#### [BRIEF]
Each line containing the word "barium" must be copied from the material below.

#### [GIVEN RECORDS]
#####

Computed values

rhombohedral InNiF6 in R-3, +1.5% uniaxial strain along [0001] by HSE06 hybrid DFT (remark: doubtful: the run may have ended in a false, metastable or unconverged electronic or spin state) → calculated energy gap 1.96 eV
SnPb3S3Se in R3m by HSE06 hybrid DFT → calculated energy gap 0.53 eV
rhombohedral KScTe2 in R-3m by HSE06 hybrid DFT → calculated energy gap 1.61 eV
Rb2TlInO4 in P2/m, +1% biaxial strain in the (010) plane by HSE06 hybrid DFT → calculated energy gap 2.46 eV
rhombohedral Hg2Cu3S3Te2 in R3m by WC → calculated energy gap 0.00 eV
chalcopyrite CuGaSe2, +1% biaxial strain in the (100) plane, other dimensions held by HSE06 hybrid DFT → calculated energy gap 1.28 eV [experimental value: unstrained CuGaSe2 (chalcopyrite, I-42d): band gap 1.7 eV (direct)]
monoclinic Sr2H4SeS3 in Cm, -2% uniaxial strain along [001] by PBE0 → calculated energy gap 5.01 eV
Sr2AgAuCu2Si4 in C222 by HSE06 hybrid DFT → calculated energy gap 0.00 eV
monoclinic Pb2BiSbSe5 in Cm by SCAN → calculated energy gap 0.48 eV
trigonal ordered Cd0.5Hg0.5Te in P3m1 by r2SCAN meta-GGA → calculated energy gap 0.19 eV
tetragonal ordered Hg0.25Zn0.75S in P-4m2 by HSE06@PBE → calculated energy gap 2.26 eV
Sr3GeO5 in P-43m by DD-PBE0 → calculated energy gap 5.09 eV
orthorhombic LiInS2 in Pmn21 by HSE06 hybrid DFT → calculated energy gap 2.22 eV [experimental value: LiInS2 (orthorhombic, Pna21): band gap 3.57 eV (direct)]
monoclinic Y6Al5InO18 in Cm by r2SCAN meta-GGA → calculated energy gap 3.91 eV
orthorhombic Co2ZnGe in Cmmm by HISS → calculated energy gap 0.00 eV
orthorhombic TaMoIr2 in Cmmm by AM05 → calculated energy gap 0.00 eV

#####

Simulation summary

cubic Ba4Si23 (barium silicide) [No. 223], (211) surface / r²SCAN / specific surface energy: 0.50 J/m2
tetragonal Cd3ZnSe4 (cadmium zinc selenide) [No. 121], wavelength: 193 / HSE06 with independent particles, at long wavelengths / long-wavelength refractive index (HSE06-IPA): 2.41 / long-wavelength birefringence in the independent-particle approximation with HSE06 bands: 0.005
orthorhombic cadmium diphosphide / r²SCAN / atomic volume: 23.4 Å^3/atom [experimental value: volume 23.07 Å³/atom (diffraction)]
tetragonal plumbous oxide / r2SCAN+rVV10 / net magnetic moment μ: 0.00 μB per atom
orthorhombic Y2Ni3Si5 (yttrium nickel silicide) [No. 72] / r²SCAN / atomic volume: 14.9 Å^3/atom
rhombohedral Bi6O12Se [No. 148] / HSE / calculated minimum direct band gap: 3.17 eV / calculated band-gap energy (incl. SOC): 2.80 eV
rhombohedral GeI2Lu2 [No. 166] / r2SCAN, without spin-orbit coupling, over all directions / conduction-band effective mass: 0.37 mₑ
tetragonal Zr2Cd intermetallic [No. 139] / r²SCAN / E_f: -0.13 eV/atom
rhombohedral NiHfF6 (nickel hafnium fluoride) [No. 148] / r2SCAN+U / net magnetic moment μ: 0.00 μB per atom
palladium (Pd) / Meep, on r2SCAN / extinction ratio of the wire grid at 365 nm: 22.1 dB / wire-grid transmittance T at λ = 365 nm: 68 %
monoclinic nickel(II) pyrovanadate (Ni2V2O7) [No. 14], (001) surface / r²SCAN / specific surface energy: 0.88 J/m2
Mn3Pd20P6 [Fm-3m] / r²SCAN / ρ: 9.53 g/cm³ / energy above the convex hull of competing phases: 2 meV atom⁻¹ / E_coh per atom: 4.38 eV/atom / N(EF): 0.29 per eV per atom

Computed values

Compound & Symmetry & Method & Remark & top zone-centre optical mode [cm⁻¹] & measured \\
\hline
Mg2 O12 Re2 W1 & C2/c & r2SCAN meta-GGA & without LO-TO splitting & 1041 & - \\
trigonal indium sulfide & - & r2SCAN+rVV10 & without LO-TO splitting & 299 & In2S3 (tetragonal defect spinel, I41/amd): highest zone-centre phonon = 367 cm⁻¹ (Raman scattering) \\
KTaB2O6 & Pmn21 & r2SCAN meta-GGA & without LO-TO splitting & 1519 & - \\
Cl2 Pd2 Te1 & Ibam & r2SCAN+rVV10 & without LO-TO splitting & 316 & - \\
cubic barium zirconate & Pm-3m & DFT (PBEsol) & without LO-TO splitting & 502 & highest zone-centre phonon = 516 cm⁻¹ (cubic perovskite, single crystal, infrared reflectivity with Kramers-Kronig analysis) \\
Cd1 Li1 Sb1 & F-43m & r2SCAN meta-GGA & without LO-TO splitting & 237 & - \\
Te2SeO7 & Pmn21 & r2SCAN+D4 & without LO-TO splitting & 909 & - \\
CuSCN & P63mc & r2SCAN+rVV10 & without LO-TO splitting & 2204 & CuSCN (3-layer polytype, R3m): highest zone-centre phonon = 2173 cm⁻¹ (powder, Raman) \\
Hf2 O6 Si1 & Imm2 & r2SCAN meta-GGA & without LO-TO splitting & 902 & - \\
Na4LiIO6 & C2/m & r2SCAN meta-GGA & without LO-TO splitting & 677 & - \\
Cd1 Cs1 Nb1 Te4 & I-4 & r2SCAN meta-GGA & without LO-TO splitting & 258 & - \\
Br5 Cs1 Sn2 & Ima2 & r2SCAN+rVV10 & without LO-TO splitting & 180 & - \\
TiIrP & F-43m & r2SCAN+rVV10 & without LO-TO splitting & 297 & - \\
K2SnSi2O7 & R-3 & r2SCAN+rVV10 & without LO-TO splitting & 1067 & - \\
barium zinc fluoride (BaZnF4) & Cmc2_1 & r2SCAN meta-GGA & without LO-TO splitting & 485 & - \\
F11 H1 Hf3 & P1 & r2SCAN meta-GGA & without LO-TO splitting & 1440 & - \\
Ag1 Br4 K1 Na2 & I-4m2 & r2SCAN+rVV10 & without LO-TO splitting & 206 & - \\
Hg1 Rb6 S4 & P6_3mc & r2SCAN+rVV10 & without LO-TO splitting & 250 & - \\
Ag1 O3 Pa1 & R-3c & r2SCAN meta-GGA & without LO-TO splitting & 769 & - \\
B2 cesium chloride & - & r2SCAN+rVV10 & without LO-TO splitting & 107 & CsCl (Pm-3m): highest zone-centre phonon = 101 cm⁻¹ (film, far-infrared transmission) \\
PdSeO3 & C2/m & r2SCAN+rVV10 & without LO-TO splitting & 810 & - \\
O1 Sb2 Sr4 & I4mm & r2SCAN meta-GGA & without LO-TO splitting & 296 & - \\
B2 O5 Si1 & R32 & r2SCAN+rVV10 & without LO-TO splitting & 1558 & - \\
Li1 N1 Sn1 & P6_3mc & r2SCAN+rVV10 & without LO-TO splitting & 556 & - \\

#####

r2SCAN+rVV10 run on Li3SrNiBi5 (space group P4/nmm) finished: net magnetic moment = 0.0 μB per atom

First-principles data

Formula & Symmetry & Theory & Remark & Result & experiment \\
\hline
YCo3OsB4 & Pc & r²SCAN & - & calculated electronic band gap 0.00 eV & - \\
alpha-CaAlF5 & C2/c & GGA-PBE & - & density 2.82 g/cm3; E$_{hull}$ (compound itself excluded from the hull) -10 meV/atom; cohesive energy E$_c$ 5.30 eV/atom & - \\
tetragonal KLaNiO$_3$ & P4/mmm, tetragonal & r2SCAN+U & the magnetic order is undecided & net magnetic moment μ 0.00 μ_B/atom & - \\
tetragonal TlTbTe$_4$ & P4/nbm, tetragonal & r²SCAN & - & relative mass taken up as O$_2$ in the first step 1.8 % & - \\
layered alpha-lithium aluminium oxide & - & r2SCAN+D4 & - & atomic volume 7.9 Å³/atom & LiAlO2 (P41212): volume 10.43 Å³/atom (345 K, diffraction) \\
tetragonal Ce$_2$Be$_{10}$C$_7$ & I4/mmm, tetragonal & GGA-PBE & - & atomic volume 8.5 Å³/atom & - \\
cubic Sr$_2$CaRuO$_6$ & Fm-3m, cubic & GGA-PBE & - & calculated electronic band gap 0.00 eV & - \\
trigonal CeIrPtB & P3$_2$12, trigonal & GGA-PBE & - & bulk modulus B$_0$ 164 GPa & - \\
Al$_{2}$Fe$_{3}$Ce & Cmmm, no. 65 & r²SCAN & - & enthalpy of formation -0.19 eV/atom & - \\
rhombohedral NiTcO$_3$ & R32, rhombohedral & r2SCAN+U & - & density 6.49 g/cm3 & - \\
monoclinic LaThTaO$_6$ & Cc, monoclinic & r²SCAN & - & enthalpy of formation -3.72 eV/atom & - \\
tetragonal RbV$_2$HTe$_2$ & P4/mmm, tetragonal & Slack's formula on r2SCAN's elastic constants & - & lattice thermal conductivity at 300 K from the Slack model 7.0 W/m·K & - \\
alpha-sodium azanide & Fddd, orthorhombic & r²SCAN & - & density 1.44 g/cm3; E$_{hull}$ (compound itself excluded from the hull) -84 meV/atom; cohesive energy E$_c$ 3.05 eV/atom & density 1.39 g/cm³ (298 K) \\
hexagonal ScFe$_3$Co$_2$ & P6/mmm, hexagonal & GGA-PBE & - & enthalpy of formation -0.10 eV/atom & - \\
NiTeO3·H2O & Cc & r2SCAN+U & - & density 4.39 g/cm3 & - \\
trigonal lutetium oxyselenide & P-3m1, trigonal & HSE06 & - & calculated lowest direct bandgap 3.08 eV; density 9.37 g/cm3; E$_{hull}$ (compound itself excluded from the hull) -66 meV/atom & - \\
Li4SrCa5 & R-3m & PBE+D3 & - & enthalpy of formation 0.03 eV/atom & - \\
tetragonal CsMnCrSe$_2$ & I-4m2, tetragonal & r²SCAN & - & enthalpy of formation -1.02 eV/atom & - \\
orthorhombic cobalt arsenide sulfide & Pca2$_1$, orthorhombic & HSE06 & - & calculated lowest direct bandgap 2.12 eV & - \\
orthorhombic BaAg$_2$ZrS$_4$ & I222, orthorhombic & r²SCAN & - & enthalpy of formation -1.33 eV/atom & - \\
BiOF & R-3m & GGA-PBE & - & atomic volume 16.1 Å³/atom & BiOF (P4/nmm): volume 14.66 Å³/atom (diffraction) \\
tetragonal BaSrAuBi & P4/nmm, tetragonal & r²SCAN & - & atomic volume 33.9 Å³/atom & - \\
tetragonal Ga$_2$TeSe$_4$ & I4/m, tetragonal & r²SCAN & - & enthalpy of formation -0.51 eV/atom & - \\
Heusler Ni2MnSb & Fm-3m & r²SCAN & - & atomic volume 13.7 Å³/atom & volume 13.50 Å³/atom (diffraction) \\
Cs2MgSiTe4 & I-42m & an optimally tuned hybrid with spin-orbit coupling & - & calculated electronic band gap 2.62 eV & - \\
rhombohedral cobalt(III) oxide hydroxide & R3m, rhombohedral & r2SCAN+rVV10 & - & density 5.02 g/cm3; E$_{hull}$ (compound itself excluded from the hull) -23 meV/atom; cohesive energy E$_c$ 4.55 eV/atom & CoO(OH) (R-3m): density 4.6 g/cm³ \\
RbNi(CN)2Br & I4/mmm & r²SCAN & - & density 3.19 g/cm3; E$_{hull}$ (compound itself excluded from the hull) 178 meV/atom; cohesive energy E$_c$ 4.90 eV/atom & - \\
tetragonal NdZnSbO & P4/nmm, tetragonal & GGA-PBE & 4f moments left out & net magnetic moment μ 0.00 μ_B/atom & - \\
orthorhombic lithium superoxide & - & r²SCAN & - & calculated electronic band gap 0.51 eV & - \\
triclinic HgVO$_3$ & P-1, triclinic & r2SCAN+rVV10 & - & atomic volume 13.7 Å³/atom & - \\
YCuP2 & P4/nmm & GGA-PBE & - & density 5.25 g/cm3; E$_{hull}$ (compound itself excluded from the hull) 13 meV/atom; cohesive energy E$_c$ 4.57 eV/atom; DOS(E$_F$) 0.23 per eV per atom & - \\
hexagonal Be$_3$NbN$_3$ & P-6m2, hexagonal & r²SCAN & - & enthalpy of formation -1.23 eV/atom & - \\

#####

#### [ANSWER SECTION]
cubic Ba4Si23 (barium silicide) [No. 223], (211) surface / r²SCAN / specific surface energy: 0.50 J/m2
cubic barium zirconate & Pm-3m & DFT (PBEsol) & without LO-TO splitting & 502 & highest zone-centre phonon = 516 cm⁻¹ (cubic perovskite, single crystal, infrared reflectivity with Kramers-Kronig analysis) \\
barium zinc fluoride (BaZnF4) & Cmc2_1 & r2SCAN meta-GGA & without LO-TO splitting & 485 & - \\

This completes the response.